Islanders Coach Benches Lee and Barzal in Bold Third Period Move

In a bold move to reinforce accountability, Islanders coach Patrick Roy benched his veteran second line for an entire period-sending a clear message that effort, not status, earns ice time.

Patrick Roy didn’t wait for the wheels to come off. He saw the warning signs and hit the brakes himself.

With the New York Islanders trailing 2-0 heading into the third period against the Buffalo Sabres on Saturday afternoon, Roy made a bold call - one that spoke louder than any postgame quote or practice skate ever could. He benched his entire second line - captain Anders Lee, Mathew Barzal, and Anthony Duclair - for the remainder of the game after a brutal breakdown on a late-period goal by Buffalo’s Tage Thompson.

The Islanders would go on to lose 5-0 at UBS Arena, but the scoreboard wasn’t the story. The message was.

“It’s pretty simple: Back-checking is an important part of our game and our concept,” Roy said afterward. “We talked about it on the road, and it’s my job to make guys accountable… Back-checking doesn’t require talent; it requires will, and this is what this team is about.”

That accountability moment stemmed from a sequence that was hard to ignore. With under 15 seconds left in the second period, a turnover in the offensive zone turned into a Buffalo rush.

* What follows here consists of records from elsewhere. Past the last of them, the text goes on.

Compound & Space group & Case & Functional & Remark & Result & measured \\
\hline
calcium gallate(001) & P2₁/c & terminated by 2 O over O, O, CaGa, CaGa, Ga, Ga, O, O, 2 O, 2 O, O, O, Ga, Ga, CaGa and Ga & DFT-r2SCAN & - & calculated gap at face 1.98 eV & - \\
wolframite indium tantalate(010) & P2/c & terminated by 2 O over In & DFT-r2SCAN & - & calculated gap at face 3.73 eV & - \\
SrAg₂SnSe₃S(1-11) & P1 & terminated by 2 Se over SrAg₂Sn, from the bulk band edges & DFT-HSE06 & - & electron affinity 4.35 eV & - \\
Al₂Ge₂O₇ & C2/c & substitutional magnesium on the aluminum site & r2SCAN with HSE06 band edges & - & unpaired electrons (charge +3) 0.00; unpaired electrons (charge +2) 1; unpaired electrons (charge +1) 0.00; unpaired electrons (charge 0) 1; unpaired electrons (charge -1) 0.00 & - \\
cuprite (cuprous oxide) & - & substitutional sodium on the copper site next to a vacancy on the copper sublattice & DFT-HSE06 & the host may rearrange around v_Cu(0) & binding energy (positive if they attract) (Fermi level at the valence band's top) 0.58 eV; binding energy (positive if they attract) (between neutral defects) 0.58 eV & - \\
Cu2Sb & P4/nmm & neutral Cu vacancy, site 2c at 0.25 0.25 0.27, Cu-rich & DFT-r2SCAN & - & unrelaxed formation energy 0.02 eV; change of net moment 0.0 μB & - \\
CaMg₃SiN₄ & I4₁/a & silicon-on-magnesium antisite, on the 16f position with (x, y, z) = (0.03, 0.09, 0.56) & DFT-HSE06 & further charges may be stable & transition level above valence band (+2/+1) 3.20 eV; transition level below conduction band (+2/+1) 0.50 eV; transition level above valence band (+1/0) 3.46 eV; transition level below conduction band (+1/0) 0.24 eV & - \\
SrMnO3 & Pm-3m & (211) surface, ending in half a plane of O over SrMnO, from the bulk band edges & r2SCAN+U & - & ionization potential 5.99 eV & - \\
Ag₂SnGeS₄ & Pmn2₁ & vacancy on the germanium sublattice, under the most favorable growth conditions for the defect & r2SCAN with HSE06 band edges & - & formation energy with Fermi level at valence band top (charge +2) 1.58 eV; formation energy with Fermi level at valence band top (charge +1) 2.14 eV; formation energy with Fermi level at valence band top (charge 0) 2.71 eV; formation energy with Fermi level at valence band top (charge -1) 3.76 eV; formation energy with Fermi level at valence band top (charge -2) 4.34 eV; formation energy with Fermi level at valence band top (charge -3) 6.11 eV & - \\
4H-silicon carbide & P6₃mc & substitutional magnesium on the silicon site next to a silicon-on-carbon antisite & DFT-HSE06 & - & binding energy (positive if they attract) (Fermi level at mid-gap) 0.41 eV; binding energy (positive if they attract) (Fermi level at the conduction band's bottom) -0.40 eV; binding energy (positive if they attract) (between neutral defects) 1.61 eV & - \\
Ba₅Sb₄ & Cmce & substitutional germanium on the antimony site, on the 8f position with (x, y, z) = (0, 0.11, 0.61) & r2SCAN+rVV10 with HSE06 band edges & further charges may be stable & unpaired electrons (charge 0) 1; unpaired electrons (charge -1) 0.00 & - \\
Te₂SO₇(100) & Pmn2₁ & terminated by O over Te & r2SCAN+rVV10 & - & empty surface states below conduction bottom 0.37 eV; tensile surface stress averaged over directions 0.2 N/m & - \\
La₂Pd₃AuSn₂(10-11) & P3m1 & terminated by Sn over La and, on the other side, terminated by La over Pd & DFT-r2SCAN & - & mean surface energy 1.12 J/m²; mean tensile surface stress averaged over directions 1.2 N/m & - \\
barium zinc niobate & P-3m1 & self-trapped hole (STH) & DFT-r2SCAN & - & trapping energy 0.48 eV; level above valence band 1.72 eV; distortion energy 1.24 eV; hopping barrier 0.18 eV & - \\
Al & Fm-3m & dilute Au solute & DFT-r2SCAN & it replaces Al & heat of solution from its element -0.47 eV; heat of solution at saturation 0.97 eV; change of volume 0.5 Å³ per solute atom; strongest binding with a neighbouring vacancy 0.20 eV & - \\
monoclinic HfO2 & P21/c & In on Hf's site next to Nb on Hf's site & DFT-HSE06 & - & net spin moment (charge +1) 1 μB; net spin moment (charge 0) 0 μB; net spin moment (charge -1) 1 μB; net spin moment (charge -2) 2 μB & - \\
PbTe0.743Se0.257 & Fm-3m & random alloy & DFT-HSE06 & - & calculated band gap 1.00 eV & - \\
C₁₆H₁₂NiO₁₂(1-11) & P-1 & terminated by H₂O (out of H₂O₂) over half a plane of H, O (out of H₂O₂) and H₂O & r2SCAN+rVV10 & - & moment within spheres of topmost atoms (Ni) 1.68 μB & - \\
C₁₇H₁₅CdNO₆ & C2/c & vacancy on the hydrogen sublattice, 8f position, fractional coordinates 0.14, 0.41, 0.91, with the compound's decomposition products as reservoirs & r2SCAN+rVV10 with HSE06 band edges & - & formation energy with Fermi level in mid gap 1.72 eV & - \\
Co₁.₅Fe₀.₅B & I4/mcm & chemically disordered alloy & DFT-r2SCAN & - & volume 8.7 Å³/atom & - \\
B2 MgAg(100) & - & terminated by Mg over Ag and, on the other side, terminated by Ag over Mg & DFT-r2SCAN & - & mean surface energy 1.10 J/m²; mean tensile surface stress averaged over directions 0.7 N/m & - \\
In2O3 & Ia-3 & Mo migration by the interstitial mechanism, bixbyite, charge +6 & DFT-HSE06 & r2SCAN's barrier changed by -0.56 eV from the smaller supercell to the larger, so it may not be converged in the cell's size; In r2SCAN another form that isn't compact lies up to 0.7 eV below the one that the barrier counts from; The lowest form's or the saddle's largest moves, in the smaller cell and then in HSE06, add up to over 0.8 Å, so HSE06's value is less sure & migration barrier (in all three dimensions) 2.20 eV & - \\
chalcopyrite silver aluminum selenide & - & substitutional fluorine on the selenium site & r2SCAN with HSE06 band edges & - & zero phonon line (hole capture at charge -1) 1.18 eV; relaxation energy (hole capture at charge -1) 0.45 eV; mean phonon energy (hole capture at charge -1) 22 meV; lower bound on the Huang Rhys factor (hole capture at charge -1) 20.4; classical barrier to nonradiative capture (hole capture at charge -1) 0.29 eV; emission peak if radiative (hole capture at charge -1) 0.72 eV & - \\
CrV₂S₄(100) & C2/m & terminated by S over Cr and, on the other side, terminated by S over V & DFT-r2SCAN & - & mean surface energy 1.35 J/m²; mean tensile surface stress averaged over directions 0.3 N/m & - \\
cobalt & Fm-3m & - & DFT-r2SCAN & - & magnetic moment 1.84 μB/atom & saturation moment per atom = 1.8 μB (fcc) \\
K₂ZnSb(SH)S₃ & P-1 & substitutional chlorine on the sulfur site, on the 2i (0.01, 0.8, 0.29) site & r2SCAN with HSE06 band edges & - & zero phonon line (hole capture at charge 0) 1.93 eV; relaxation energy (hole capture at charge 0) 0.96 eV; mean phonon energy (hole capture at charge 0) 18 meV; lower bound on the Huang Rhys factor (hole capture at charge 0) 52.8; classical barrier to nonradiative capture (hole capture at charge 0) 0.24 eV; emission peak if radiative (hole capture at charge 0) 0.97 eV & - \\
BaHfN2 & P4/nmm & Nb on Hf's site & DD-RSH-CAM & - & transition level above valence band (+1/0) 2.24 eV; transition level below conduction band (+1/0) 0.37 eV & - \\
Ag₃VSe₃S & R3m & - & r2SCAN+rVV10 with HSE06 band edges & only lower bounds & p type limit above valence band -0.26 eV; n type limit below conduction band 0.80 eV & - \\
Ge₄Te₃Se & R3m & self-trapped hole (STH) & r2SCAN+rVV10 & no self-trapped carrier was found & trapping energy 0.00 eV & - \\
SrMgSi2 & Pnma & (100) surface, ending in Si over Sr & DFT-r2SCAN & - & tensile surface stress averaged over directions 0.9 N/m & - \\
Al₄C₂SeS & I-4 & substitutional cobalt on the aluminum site & r2SCAN with HSE06 band edges & - & transition level above valence band (+2/+1) 0.22 eV; transition level below conduction band (+2/+1) 2.06 eV; transition level above valence band (+1/0) 0.66 eV; transition level below conduction band (+1/0) 1.63 eV; transition level above valence band (0/-1) 1.63 eV; transition level below conduction band (0/-1) 0.66 eV & - \\
MgAg₃Zn₄(114) & Immm & terminated by MgAg₃Zn₄ over MgAg₃Zn₄ & DFT-r2SCAN & - & outer atoms move out from slab middle (Zn) 0.11 Å; outer atoms move out from slab middle (Ag) 0.04 Å; outer atoms move out from slab middle (Mg) 0.24 Å & - \\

Barzal and Duclair coasted back, while Lee was left as the only forward trying to cover defensively. The Sabres took advantage.

Zach Benson found Thompson wide open in the slot, and he buried it past David Rittich. Just like that, a manageable 1-0 deficit became a two-goal hole.

Roy didn’t hesitate. He rolled only three lines in the final frame, and the second line never saw the ice again. Not because of effort over the course of the game - but because of one moment where effort was missing when it mattered most.

And to be clear, this wasn’t Roy singling out Lee.

“Barzy is a leader on this team, and unfortunately, for Anders, he was on that line, and sometimes, you have to take it for the team,” Roy said. “I have nothing to say about him… He’s part of that line. You play with your linemate, you stick with your linemate, and you back your linemate.”

That last part - “you back your linemate” - hits at the heart of Roy’s message. This wasn’t just about a missed assignment or a blown play.

It was about a lack of collective urgency. And it wasn’t the first time he’d seen it from that group.

Roy pointed back to the Islanders’ 4-1 loss in Seattle, the final stop of a 3-3-1 road trip. That game featured similar breakdowns from the same trio, and Saturday’s lapse was the final straw.

Barzal didn’t push back on the benching. He understood it.

“It was pretty straightforward,” Barzal said. “Our line in Seattle gave up a few odd-man rushes, and in the last minute of the period [Saturday], we gave one up, and they scored. Patrick’s just doing what he thinks needs to be done to make us a winning team.”

That’s what this is about for Roy - building a team that doesn’t just talk about accountability but lives it. And in a league where star players often get longer leashes, Roy made it clear that no one’s above the standard.

Bo Horvat, returning from a nine-game injury absence, saw the message land.

“This shows that nobody gets special treatment here,” Horvat said. “No matter who you are, you’re going to be held accountable. When you see certain guys like that not play, it makes you want to work that much harder to not be in that position.”

The loss dropped the Islanders to 27-19-5 and continued a rough stretch - five losses in their last eight games. They also slipped out of sole possession of second place in the Metropolitan Division, now tied with the Flyers, who they’ll face Monday in a game that suddenly feels a little more charged.

In the big picture, Saturday’s result won’t define the Islanders’ season. But Roy’s decision to park three of his most prominent forwards in a blowout loss? That’s the kind of move that can echo through a locker room - and maybe shift the tone of a season.

One thing’s for sure: everyone in that room got the message.